(GOAL OF THE EXERCISE):
Copy exactly the lines from the first line of the records below through the line containing "They can include", including both, and nothing else.

(RECORDS PROVIDED):
Relaxed structures from a DFT study of O on Te's site in ZnTe (F-43m)

They can include metastable forms and reference structures, such as a clean host or a free molecule. Learned potentials proposed many of the starting structures, and made any amorphous part.

A periodic cell (OTe26Zn27), relaxed in r2SCAN+rVV10:
54
Lattice="9.1221 0 -9.1221 0 9.1221 -9.1221 9.1221 9.1221 0" pbc="T T T"
Zn 15.203 15.215 -18.218
Zn 9.564 9.348 -18.015
Zn 11.92 11.713 -18.003
O 10.935 10.332 -17.021
Te 13.595 13.551 -16.792
Te 16.841 16.796 -16.769
Zn 11.926 9.355 -15.642
Zn 12.203 15.174 -15.264
Zn 9.123 6.094 -15.206
Zn 15.173 12.16 -15.214
Te 10.681 7.675 -13.805
Te 13.6 10.577 -13.809
Te 16.751 13.638 -13.714
Te 13.723 16.681 -13.733
Te 7.546 10.623 -13.632
Te 10.682 13.734 -13.622
Zn 12.134 6.095 -12.162
Zn 9.176 9.098 -12.194
Zn 15.206 9.146 -12.165
Zn 12.202 12.102 -12.191
Zn 15.241 15.17 -12.2
Zn 12.213 18.206 -12.202
Zn 9.132 3.039 -12.134
Te 7.649 7.558 -10.684
Te 10.649 10.63 -10.651
Te 13.72 13.632 -10.68
Te 10.704 4.433 -10.559
Te 13.686 7.595 -10.649
Te 4.532 10.604 -10.614
Te 16.844 10.578 -10.564
Te 7.6 13.686 -10.622
Te 10.695 16.745 -10.617
Zn 9.182 6.051 -9.16
Zn 6.123 9.087 -9.169
Zn 15.231 12.1 -9.158
Zn 12.207 15.163 -9.164
Zn 12.167 9.115 -9.127
Zn 9.134 12.156 -9.115
Te 4.529 7.63 -7.655
Te 7.537 4.61 -7.641
Te 10.649 7.585 -7.61
Te 7.6 10.624 -7.618
Te 13.686 10.63 -7.611
Te 10.658 13.68 -7.617
Zn 6.018 6.153 -6.071
Zn 9.141 9.139 -6.094
Zn 15.233 9.098 -6.138
Zn 12.158 12.156 -6.09
Zn 8.787 3.393 -5.747
Te 4.538 4.568 -4.561
Te 7.602 7.617 -4.566
Te 10.661 10.625 -4.557
Zn 6.018 3.07 -2.979
Zn 9.106 6.149 -2.982

A periodic cell (OTe26Zn27, charge +2), relaxed in r2SCAN+rVV10:
54
Lattice="9.1221 0 -9.1221 0 9.1221 -9.1221 9.1221 9.1221 0" pbc="T T T"
Te 16.744 16.729 -16.719
Te 12.712 12.688 -16.408
O 11.334 11.323 -15.824
Zn 9.541 12.083 -15.153
Zn 12.096 9.531 -15.148
Te 10.609 7.749 -13.821
Te 7.746 10.621 -13.822
Te 16.594 13.686 -13.826
Te 13.685 16.604 -13.821
Te 13.695 10.63 -13.4
Te 10.634 13.691 -13.403
Zn 15.183 15.198 -12.176
Zn 9.109 9.127 -12.142
Zn 12.201 12.202 -11.899
Te 10.525 4.651 -10.917
Te 4.669 10.548 -10.91
Te 7.585 7.579 -10.667
Te 16.744 10.731 -10.658
Te 13.585 7.554 -10.648
Te 10.606 10.606 -10.563
Te 7.558 13.589 -10.638
Te 10.737 16.746 -10.643
Te 13.758 13.753 -10.499
Zn 9.099 6.065 -9.151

(TASK OUTPUT):
Relaxed structures from a DFT study of O on Te's site in ZnTe (F-43m)

They can include metastable forms and reference structures, such as a clean host or a free molecule. Learned potentials proposed many of the starting structures, and made any amorphous part.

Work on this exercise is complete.